Introduced support for the Maxwell architecture (sm_50). More information on Maxwell can be found here:
https://developer.nvidia.com/maxwell-compute- architecture. Although the CUDA Toolkit supports developing applications targeted to sm_50, the driver bundled with the CUDA installer does not. Users will need to obtain a driver compatible with the Maxwell architecture from http://
www.nvidia.com/drivers.
Unified Memory is a new feature enabling a type of memory that can be accessed by both the CPU and GPU without explicit copying between the two. This is called "managed memory" in the software APIs. Unified Memory is automatically migrated to the physical memory attached to the processor that is accessing it. This migration provides high performance access from either processor, unlike "zero- copy" memory where all accesses are out of CPU system memory.
Added a standalone header library for calculating occupancy (the library is not dependent on the CUDA Runtime or CUDA Driver APIs). The header library provides a programmatic interface for the occupancy calculations previously contained in the CUDA Occupancy Calculator. This library is currently in beta status. The interface and implementation are subject to change.
The Dynamic Parallelism runtime should no longer generate a cudaErrorLaunchPendingCountExceeded error when the number of
pending launches exceeds cudaLimitDevRuntimePendingLaunchCount. Instead, the runtime automatically extends the pending launch buffer beyond cudaLimitDevRuntimePendingLaunchCount, albeit with a performance penalty.

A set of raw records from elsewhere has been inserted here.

[GAM] PdNi2Sn4 in R-3m, (10-11) surface, 10.6 Å film: workfunction = 4.24 eV
[DFT-HSE06] ordered Sr0.5Ca1.5Zn in P4mm, no. 99, (110) face, 7.9 Å thick film: workfunction = 2.86 eV
[DFT (LDA)] ScAl2 in P6/mmm, no. 191, (11-20) face, 8.9 Å thick film: workfunction = 4.04 eV
[DFT-r2SCAN] niobium disulfide, bismuth-for-niobium substitution (Bi_Nb) in a sheet, 1 out of 12: workfunction = 5.55 eV
[DFT-HSE06] Mg2LaZn2 in I4/mmm, no. 139, (100) face, 4.3 Å thick film: workfunction = 3.34 eV
[HSEsol+SOC] HfGeTe, slab model of the (100) surface, with a thickness of about 10 Å: workfunction = 4.53 eV
[optB88-vdW] SrMg4Ga2 in Cmmm, no. 65, (100) face, 11.3 Å thick film: workfunction = 3.88 eV
[DFT-PBEsol] KNa2P, (110) film, about 8 Å thick (on the ordered crystal's own axes), with Ag for the outermost Na: workfunction = 3.36 eV
[DFT (LDA)] WMoC in P-3m1, no. 164, (10-10) face, 5.3 Å thick film: workfunction = 3.62 eV
[DFT-r2SCAN] NiSi, (001) film, about 8 Å thick, with Pt for the outermost Ni: workfunction = 4.79 eV
[DFT-PBEsol] Zr3SiN in Cmcm, no. 63, (100) face, 3.4 Å thick film: workfunction = 3.19 eV
[DFT-PBEsol] TaCoNiAl in F-43m, no. 216, (110) face, 8.3 Å thick film: workfunction = 4.53 eV
[DFT (LDA)] palladium in Fm-3m, no. 225, (111) face, 4.5 Å thick film: workfunction = 5.65 eV [experiment: work function = 5.55 eV ((111) face)]
[HISS] NiCuIn4, slab model of the (101) surface, roughly 7 Å in thickness, a {111} face of the cubic parent, outermost indium substituted with aluminum: workfunction = 3.93 eV
[HISS] LaScPd2Ga2, slab model of the (10-10) surface, ≈12 Å thick, Ga → In substitution at the outermost Ga sites: workfunction = 4.45 eV
[HISS] Yb5Si3 in P63/mcm, no. 193, (10-11) face, 11.9 Å thick film: workfunction = 2.64 eV
[BEEF-vdW] Ti4Rh5Al in P4/mmm, no. 123, (110) face, 8.2 Å thick film: workfunction = 4.41 eV
[DFT-PBEsol] NpCu2Ge2 in I4/mmm, no. 139, (100) face, 6.0 Å thick film: workfunction = 4.10 eV
[HISS+SOC] AuBi, (110) film, about 10 Å thick, with Pd for the outermost Au: workfunction = 4.23 eV
[r2SCAN+D3(BJ)-ATM] MgSc5Se6 in C2/m, (010) surface, 11.5 Å film: workfunction = 3.04 eV
[DFT-r2SCAN] DyAl3 in Pm-3m, no. 221, (111) face, 7.3 Å thick film: workfunction = 3.67 eV
[GAM] Mg4CuIn in C2/c, (010) surface, 12.4 Å film: workfunction = 3.63 eV
[BEEF-vdW] YZn3 in Pnma, (001) surface, 14.9 Å film: workfunction = 3.44 eV
[DFT-HSE06] Pd4BiAs3 in Imm2, no. 44, (100) face, 9.7 Å thick film: workfunction = 4.74 eV
[DFT-HSE06] PdTeI2, sulfur-for-iodine substitution (S_I) (2-fold site) in a sheet, doped with 25% sulfur (remark: doubtful): workfunction = 6.61 eV
[DFT-HSE06] HfZrTi2Se8, bromine-for-selenium substitution (Br_Se) (next to 2 Ti and 1 Zr) in a sheet, 1 out of 32 (remark: doubtful: a missing or small moment may come from starting with too little spin, or none): workfunction = 5.06 eV
[DFT-PBEsol] AuSn2Sb in R-3m, no. 166, (10-10) face, 6.1 Å thick film: workfunction = 4.27 eV
[DFT-r2SCAN] CaNiSi2 in P63/mmc, no. 194, (11-20) face, 9.6 Å thick film: workfunction = 3.97 eV
[DFT-PBEsol] BaSrRu2O6 in I-42m, no. 121, (100) face, 8.3 Å thick film (remark: doubtful): workfunction = 4.41 eV
[DFT-r2SCAN] Co7Cu in Imm2, (100) surface, 3.7 Å film: workfunction = 4.36 eV
[DFT-r2SCAN] Y2SnC in P63/mmc, no. 194, (11-20) face, 5.4 Å thick film: workfunction = 2.75 eV
[DFT-PBEsol] ZrBi in P4/nmm, no. 129, (001) face, 12.6 Å thick film: workfunction = 4.49 eV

DFT results

Task: estimate the DFT (PBEsol) result for decohesion at a (0001) layer of zirconium atoms substituting for cobalt in Co (cobalt metal) (space group P6$_3$/mmc) (Γ_Zr = 4.78 nm⁻² (1 per 4 primitive 2D cells), cell charge q = 0, cleaved between atomic planes spaced by 1.98 Å) (remark: this method missed its lab check).
Answer: segregation energy per Zr atom from the bulk to the relaxed fracture surface (negative for an embrittler) -1.20 eV and relative change in relaxed W$_{sep}$ vs. the pure crystal -18.2 %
{"compound": "Cd3SnS4", "space_group": "Cmmm", "method": "PET-OMat-S (machine-learned potential)", "volume [Å³ per atom]": 21.8}
{"compound": "NbCo3Li2O8", "space_group": "No. 186", "system": "+2.4% strain applied along the [11-20] axis", "method": "PET-OMat-S (machine-learned potential)", "volume [Å³ per atom]": 9.7}
{"compound": "Pb2ZrTiO6", "space_group": "P4mm", "method": "DFT (LDA)", "volume [Å³ per atom]": 13.2}
{"compound": "AlBi2ScO6", "space_group": "No. 146", "system": "(0001) in-plane biaxial strain of +2%", "method": "SCAN", "m_e* [m_e]": 0.54}
{"compound": "SrCaPI", "space_group": "P4/mmm", "method": "WC", "volume [Å³ per atom]": 30.2}
{"compound": "Al3ScO6", "space_group": "No. 146", "method": "SevenNet-l3i5 (machine-learned potential)", "volume [Å³ per atom]": 9.5}
{"compound": "GeSi2N4", "space_group": "No. 11", "system": "-3% (001) biaxial strain, out-of-plane dimension fixed", "method": "GFN1-xTB (tight binding)", "E(ε) − E(0) [meV per atom]": 27.96, "avg. in-plane stress (+ = tension) [GPa]": -13.45}
{"compound": "Sn3HfS8", "system": "2D form", "method": "DFT-PBEsol", "calculated lowest direct bandgap [eV]": 1.251}
{"compound": "Co5PtFeMn", "space_group": "No. 47", "system": "-1.2% strain applied along the [001] axis", "method": "SevenNet-0 (machine-learned potential)", "volume [Å³ per atom]": 11.6}
{"compound": "YKS2", "space_group": "No. 166", "method": "DFT-PBE", "remark": "without LO-TO splitting", "top zone-centre optical mode [cm-1]": 264}
{"compound": "B1 LiH", "system": "+2% uniaxial deformation along [111], cell otherwise fixed", "measured": "unstrained LiH (Fm-3m): static permittivity 12.9", "method": "DFT (LDA)", "low-frequency dielectric constant": 14.6}
{"compound": "ordered PdGe0.5Si0.5", "space_group": "No. 11", "system": "(010) in-plane biaxial strain of +1.5%", "method": "DFT-PBEsol", "d_max from Ge to its first coordination shell [Å]": 2.852, "relative change in the (010) interplanar spacing [%]": -2.581}
{"compound": "WV3Li2O8", "space_group": "No. 15", "method": "DFT-r2SCAN", "maximum local spin moment [Bohr magnetons]": 1.860}
{"compound": "Ti2CSi", "space_group": "No. 59", "system": "under 3 GPa pressure", "method": "WC", "calculated energy gap [eV]": 0.00}
{"compound": "La-123 (Cu3LaBa2O7)", "system": "(001) in-plane biaxial strain of -0.8%", "method": "DFT-PBEsol", "volume [Å³ per atom]": 13.4}
{"compound": "ordered Ge1.5Si1.5N4", "space_group": "No. 146", "system": "(0001) in-plane biaxial strain of +1.6%", "method": "DFT-r2SCAN", "reciprocal of the direction-averaged inverse hole effective mass [m_e]": 1.345}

Support for the following Linux distributions has been added as of CUDA 6.0: Fedora 19, Ubuntu 13.04, CentOS 5.5+, CentOS 6.4, OpenSUSE 12.3, SLES SP11, and NVIDIA Linux For Tegra (L4T) 19.1.
Support for the ICC Compiler has been upgraded to version 13.1.
Support for the Windows Server 2012 R2 operating system has been added as of CUDA 6.0.
RDMA (remote direct memory access) for GPUDirect is now supported for applications running under MPS (Multi-Process Service).
CUDA Inter-Process Communication (IPC) is now supported for applications running under MPS. CUDA IPC event and memory handles can be exported and opened by the MPS clients of a single MPS server.
Applications running under MPS can now use assert() in their kernels. When an assert is triggered, all work submitted by MPS clients will be stalled until the assert is handled. The MPS client that triggered the assert will exit, but will not interfere with other running MPS clients.
Previously, a wide variety of errors were reported by an "Unspecified
Launch Failure (ULF)" message or by the corresponding error codes CUDA_ERROR_LAUNCH_FAILED and cudaErrorLaunchFailed. The CUDA driver now supports enhanced error reporting by providing richer error messages when exceptions occur. This will help developers determine the causes of application faults without the need of additional tools.